The pulled pork is real, the guinea pig and wheel barrel are not.
Southern Style Pulled Pork With a Hawaiian Kalua Pig Soul
Slow-smoked over kiawe wood on Oahu, where Texas barbecue techniques meet the spirit of traditional Hawaiian kalua pig.
At The Carbon Footprint BBQ in Kaneohe, Oahu, our pulled pork started with a simple question: What would happen if Southern barbecue and Hawaiian kalua pig ended up at the same cookout?
As it turned out, they got along pretty well.
Kalua literally means “to cook underground,” traditionally inside an imu, the famous Hawaiian earth oven. Kalua pig is tender, juicy, and salty. But unlike Texas or Southern style pulled pork, it’s not naturally smoky. And, this is why many restaurants add liquid smoke after the pork is shredded.
This is where we decided to go a different direction, and we looked to our friends across the Pacific Ocean.

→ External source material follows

["Ti", 0.7316, 0.7161, 0.2484], ["Si", 0.6752, 0.0804, 0.3843], ["Si", 0.9341, 0.6188, 0.3027], ["O", 0.9053, 0.8708, 0.5964], ["O", 0.3839, 0.4452, 0.3102], ["O", 0.3494, 0.2326, 0.2191], ["Ti", 0.8771, 0.8712, 0.5316], ["O", 0.1674, 0.9218, 0.7721], ["Ti", 0.6841, 0.3123, 0.5488], ["Si", 0.2385, 0.6919, 0.3017], ["O", 0.3754, 0.9009, 0.6445], ["O", 0.417, 0.6661, 0.8105], ["O", 0.4004, 0.0453, 0.8274], ["Ti", 0.5837, 0.7396, 0.5151], ["Ti", 0.9631, 0.3415, 0.7318], ["O", 0.5115, 0.7471, 0.4534], ["O", 0.4742, 0.4724, 0.7847], ["O", 0.9094, 0.4632, 0.3157], ["O", 0.3442, 0.201, 0.7687], ["O", 0.172, 0.0443, 0.2811], ["O", 0.3714, 0.0098, 0.2313], ["O", 0.8663, 0.4318, 0.7042], ["O", 0.3468, 0.5965, 0.6526], ["Si", 0.4681, 0.0494, 0.673], ["Ti", 0.8356, 0.9881, 0.3042], ["O", 0.2839, 0.7327, 0.7305], ["O", 0.8976, 0.3785, 0.5879], ["O", 0.3015, 0.781, 0.352], ["O", 0.7736, 0.5245, 0.8344], ["O", 0.6653, 0.378, 0.6132], ["O", 0.3442, 0.5103, 0.4006], ["O", 0.844, 0.6341, 0.2576], ["Ti", 0.3745, 0.5612, 0.2583], ["O", 0.5065, 0.2752, 0.528], ["Si", 0.7182, 0.6306, 0.3539], ["O", 0.2381, 0.8931, 0.56], ["Ti", 0.4942, 0.3431, 0.6314], ["O", 0.9614, 0.7933, 0.8373], ["Si", 0.4582, 0.5929, 0.6149], ["O", 0.9473, 0.2993, 0.4871], ["Si", 0.9101, 0.3838, 0.3662], ["O", 0.5989, 0.7153, 0.7388], ["O", 0.1409, 0.454, 0.7603], ["O", 0.2528, 0.4271, 0.2183], ["O", 0.0081, 0.8441, 0.4982], ["Si", 0.1258, 0.192, 0.5428], ["O", 0.5128, 0.0407, 0.3908], ["O", 0.7229, 0.9219, 0.5238], ["Ti", 0.9469, 0.4614, 0.4789], ["O", 0.8835, 0.6715, 0.3523], ["O", 0.4449, 0.3022, 0.4155], ["O", 0.7913, 0.6834, 0.9122], ["Si", 0.5436, 0.6406, 0.7922], ["O", 0.8554, 0.132, 0.6208], ["Ti", 0.2783, 0.7128, 0.6652], ["O", 0.9688, 0.9857, 0.3444], ["Ti", 0.2143, 0.4009, 0.3541], ["O", 0.2409, 0.2599, 0.499], ["O", 0.5477, 0.6194, 0.2308], ["O", 0.4088, 0.1397, 0.64], ["O", 0.854, 0.1506, 0.7183], ["Si", 0.3293, 0.0472, 0.7749], ["Si", 0.3311, 0.1135, 0.2593], ["Si", 0.0583, 0.7693, 0.7968], ["O", 0.9734, 0.0802, 0.5187], ["O", 0.1014, 0.7063, 0.2887], ["O", 0.933, 0.167, 0.2818], ["Ti", 0.3256, 0.9244, 0.3916], ["O", 0.2071, 0.9872, 0.3727], ["O", 0.7853, 0.4442, 0.5047], ["O", 0.6877, 0.1533, 0.533], ["O", 0.0884, 0.6184, 0.5073], ["Ti", 0.4468, 0.3323, 0.3464], ["O", 0.1554, 0.7064, 0.8203], ["O", 0.5642, 0.322, 0.8984], ["O", 0.0342, 0.3759, 0.6623], ["O", 0.6346, 0.1229, 0.6651], ["Ti", 0.8099, 0.4668, 0.7747], ["Si", 0.7566, 0.0788, 0.6703], ["Si", 0.137, 0.0576, 0.339], ["O", 0.3541, 0.7284, 0.2581], ["O", 0.4233, 0.4364, 0.5972], ["O", 0.1831, 0.1143, 0.5807], ["O", 0.8442, 0.818, 0.6913], ["Ti", 0.2447, 0.6276, 0.7858], ["O", 0.6285, 0.4673, 0.3366], ["O", 0.2741, 0.8703, 0.4539], ["O", 0.7378, 0.0627, 0.4368], ["Ti", 0.2332, 0.9965, 0.6089], ["O", 0.8736, 0.638, 0.6352], ["O", 0.465, 0.6849, 0.5674], ["H", 0.9587, 0.1974, 0.248], ["H", 0.4086, 0.2426, 0.1912], ["H", 0.2735, 0.3506, 0.213], ["H", 0.377, 0.9293, 0.2425], ["H", 0.6391, 0.3757, 0.875], ["H", 0.3724, 0.9555, 0.8423], ["H", 0.5039, 0.2342, 0.8817], ["H", 0.7069, 0.6086, 0.9271]]}, "definitions": "The barrier for holes is the channel's valence edge less the insulator's, and that for electrons is the insulator's conduction edge less the channel's. By our own rule, the glass's valence edge passes over one filled level for every 20 anions, which in oxides usually puts it 0.2 to 0.7 eV under the highest, and with nitrogen can put it further. Its conduction edge passes over up to as many empty levels that are spread over fewer than ten atoms.", "run_times": ["r²SCAN and HSE06 on the channel in our DFT code, 2 runs (3 to 12 atoms): 22 to 28 s each on 16 vCPUs (AMD EPYC, Intel Xeon).", "melt, quench and vibrations of the glass with PET-MAD, 6 runs (108 atoms): 1,523 to 1,794 s each on 4 vCPUs (AMD EPYC).", "r²SCAN relaxation of the glass in our DFT code, 6 runs (108 atoms): 120 to 545 s each on 16 vCPUs (AMD EPYC, Intel Xeon).", "levels of the glass in our DFT code, once with HSE06 and twice with dielectric-dependent PBE0, 6 runs (108 atoms): 301 to 599 s each on 16 vCPUs (AMD EPYC, Intel Xeon).", "melt and quench of the film with PET-MAD, 16 runs (132 atoms): 2,053 to 3,005 s each on 4 vCPUs (AMD EPYC).", "relaxation of the sheet on the film with PET-MAD and D3, 16 runs (168 atoms): 246 to 609 s each on 4 vCPUs (AMD EPYC, Intel Xeon).", "r²SCAN+rVV10 relaxation of the stack in our DFT code, 16 runs (168 atoms): 70 to 184 s each on 16 vCPUs (AMD EPYC, Intel Xeon)."]}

The result? At The Carbon Footprint, we slow-smoke our pulled pork with real kiawe wood in a standard offset smoker, using low-and-slow barbecue techniques inspired by Texas smokehouses. Our goal was to combine the best parts of both styles into one Hawaiian-style flavor bomb.
Now, we didn’t take everything from the mainland BBQ gods. A lot of mainland BBQ, sauce drives a lot of their flavor. We love BBQ sauce too, but we wanted the pork and smoke to lead the conversation. That’s why our pulled pork is designed to stand on its own before sauce even touches it. You can easily tease your taste buds by adding our Everything Sauce, and that’s when things start getting dangerous – haha. We also pull our pork apart with our hands, we don’t shred it with bear claws, forks, or chop it up with butcher knives. Traditional Kalua Pig is too stringy for us as well. We like nice thick shreds of pork, so we have something to chew. In that sense, we’re really different.
One of the best things about pulled pork is how versatile it is. Around Hawaii, pork somehow finds its way into everything, and honestly, our waistlines support this lifestyle completely.
Pile it over rice with brown gravy and suddenly you’re in local roast pork plate lunch territory. Stir fry it with cabbage and you’ve got Hawaiian-style kalua cabbage. Stuff it into tacos and Texas and Hawaii start feeling like backyard neighbors. Or stack it onto a soft King’s Hawaiian rolls with coleslaw and Everything Sauce for a proper pulled pork slider.
If you’re searching for pulled pork on Oahu, Hawaii BBQ in Kaneohe, kiawe-smoked barbecue, or a new take on Hawaiian-style smoked pulled pork, we’d love to be on your list.
Because Hawaii already knows how to cook pork.
We’re just adding a little extra smoke to the conversation.